I asked to travel there but my missionary hosts with SIM told me it was far “too dangerous”. I am trained as an international correspondent, or at least that’s what I specialized in during my final year in Carleton University’s four-year journalism program, and some of my peers have covered wars as foreign correspondents. As a woman I was afraid to travel with a translator I’d only just met.
Even though I wasn't the one who had the privilege to tell this story, thankfully it was still told.
In 2011, a book appeared by an Angolan journalist, Rafael Marques and it was quickly censored and the journalist taken to court. He wrote in Blood Diamonds: Corruption and Torture in Angola, how miners are beaten with metal cables, slashed with machetes and hit with the but of guns. Most live in abject poverty. And now it has become clear that statistically many of the victims of this violence and torture are children. A lot of people are murdered, Marques book claimed.
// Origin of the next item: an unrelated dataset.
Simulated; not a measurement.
{"formula": "BiAlO4", "space_group": "Cmmm", "property": "refractive index and optical absorption", "method": {"name": "r²SCAN by independent particles, moved to HSE06's gap, without excitons, local fields, phonons or spin–orbit coupling", "program": "dft", "known_error": "In our tests on 54 crystals with direct gaps over 1.2 eV, it missed the refractive index measured below the gap by 3% on average, while Abbe numbers were about a quarter too high, and absorption near the edge was often only half the measured."}, "notes": ["The onsets share the error of HSE06's gap. In our tests on 150 semiconductors to which it gave 1 to 4 eV, HSE06 missed the measured gap by 0.3 eV on average, and was up to about 1 eV too narrow in ionic ones."], "caution": "Some of these results are doubtful; see the notes after them.", "values": {"refractive_index_at_long_wavelengths": 2.21, "electronic_permittivity": 4.88, "refractive_index_at_589_nm": 2.43, "refractive_index_at_589_nm_by_polarisation": {"along a": 2.67, "along b": 2.34, "along c": 2.26}, "birefringence_at_long_wavelengths": 0.295, "birefringence_at_589_nm": 0.411, "abbe_number": null, "onset_of_direct_absorption_at_1_per_μm_eV": 2.18, "onset_above_band_gap_eV": 0.72, "onset_of_direct_absorption_at_10_per_μm_eV": 3.15, "direct_absorption_at_589_nm_per_μm": 0.15, "efficiency_of_an_ideal_solar_cell_0.5_μm_thick_by_direct_absorption_percent": 12.5}, "structure": {"cell": {"a": 6.465, "b": 6.555, "c": 3.16}, "sites": [["Bi", "2a", 0, 0, 0], ["Al", "2c", 0.5, 0, 0.5], ["O", "4g", 0.3194, 0, 0], ["O", "4j", 0, 0.2118, 0.5]], "relaxed_in": "r²SCAN", "starting_structure": "a calculated one from the Alexandria database"}, "ground_state": {"method": "r²SCAN", "program": "dft", "energy_above_hull_meV_per_atom": 104, "magnetic_order": "none"}, "notes_on_the_results": {"notes": ["Every transition is moved up by 1.03 eV, which makes the least direct gap 1.46 eV, as in HSE06. That is also its band gap.", "The transition across r²SCAN's least direct gap, at Γ, is forbidden or nearly so: its Kane energy 2|p|²/m is under 0.01 eV. The first transition at that point whose mean Kane energy is 1 eV or more lies 0.68 eV higher.", "Direct absorption that is under 1 per μm, but can still matter in a thick piece, begins at the least direct gap of 1.46 eV.", "Some polarisation reaches 1 per μm at 2.15 eV, and at 2.82 eV all of them do, a spread of 0.67 eV. By axis, it is first reached at 2.25 eV along a, 2.15 eV along b and 2.82 eV along c.", "Up to 8 eV, the mean ε₂, smoothed by 0.1 eV, has peaks of 5.0 at 5.1 eV and 2.7 at 6.6 eV.", "Light of 589 nm lies above the direct gap, so the index there is the real part of a complex one, which we haven't tested and which can change fast with the wavelength. The mean index rises by 0.1131 from 656 to 486 nm, for an Abbe number of 12.7, which doesn't count, since the crystal absorbs at or near those wavelengths.", "Sunlight (AM1.5G) offers 30.3 mA/cm² above the band gap of 1.46 eV, of which a film 500 nm thick on a mirror, with no reflection at its front, absorbs 11.9. With only the radiative loss of a perfect absorber with that gap, a film's efficiency would be 12.5%. That is as uncertain as the absorption near the edge.", "The shift exceeds the gap that it corrects, so the strength of the absorption near the edge is uncertain. If p, d or f levels of Bi form a band edge, spin–orbit coupling mixes them, which can brighten a weak or forbidden transition, though not one that parity forbids, and can shrink the spread between polarisations.", "Spin–orbit coupling, which is left out, widens the least direct gap by 0.06 eV, and may move the onsets by as much.", "The remaining notes are on the crystal's structure and ground state.", "In r²SCAN, a gap as narrow as this crystal's is often half the real one, or less."]}, "run_times": {"this_property": ["HSE06 single point with band energies (6 atoms, 216 k-points, bands at 2 k-points): 10 s on 16 vCPUs (AMD EPYC).", "r²SCAN single point with independent-particle optics (6 atoms, 448 k-points, 112-point k-mesh for the optics, 38 bands, k·p interpolation between the k-points): 22 s on 4 vCPUs (AMD EPYC).", "r²SCAN single point with independent-particle optics (6 atoms, 448 k-points, 1 k-point for the optics, 8 empty bands): 8 s on 4 vCPUs (AMD EPYC).", "Together these used 4.7 vCPU-minutes."]}}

Throughout Africa, one million diamond miners are paid less than a dollar a day. The New York Times has reported on this extensively as well as on “conflict diamonds”—or those extracted from war zones.
After the war in Angola, the Kimberly Process, was signed stipulating that all of the diamonds Angola exports must be “conflict free”. The government makes $150 million a year in Angola off diamond mining. International companies make big profits too. Yet, “security guards” and military personnel guard these mines with machine guns pointed at the miners—even the children.
The kind of tasks the children have include carrying heavy bags of gravel and digging with shovels. Sometimes, they go into dangerous conditions like narrow mine shafts or under water areas. It is a sure-fire scenario for a child to get hurt or injured.
Next time you buy a diamond ring to celebrate your love or ‘just because’, it’s food for thought. It could be funding a war which involves child soldiers and it may also be the fact that a child was exploited. It might be nearly impossible to make a direct link between what you buy in the store and a child’s life being torn apart, but we know from what we see in other countries that these diamonds are flowing out of countries like Angola to places like Dubai and even, several years back, the London newspapers read England.
If this is true, think about whether life’s little luxuries are really a sign that you love your neighbour as yourself, as the Bible says.
Christian groups like SIM and World Vision Canada decry slavery and child labour, but even some of their workers (like formerly myself) wear diamond rings and we cannot know whether they came from conflict zones because of smuggling. Had I known that in 2001 when I became engaged, I might not have chosen a diamond to symbolize my love and eternal joining with my husband.
A smiling child in one community that a person sponsors through child sponsorship with World Vision, Christian Children’s Fund or Compassion means changing the life of some. Some of Christian charities continue to seek to gain entry and to work with people in countries post-conflict in spite of violence and corruption, we need to make sure we support them generously.
To help all children means working with our government and the industry selling diamonds to make sure blood diamonds aren’t smuggled to our western markets. We must take an interest in international affairs and act locally to help the vulnerable especially children.
We must bring more hopeful circumstances to these children. Maybe some would say that Christians are trying to be the Saviours of the world. But when a little boy is quoted in The New York Times as saying “This is my only hope, really,” as he crouched down in the mud looking for a diamond in rural Africa, maybe we as Christians around the world should respond.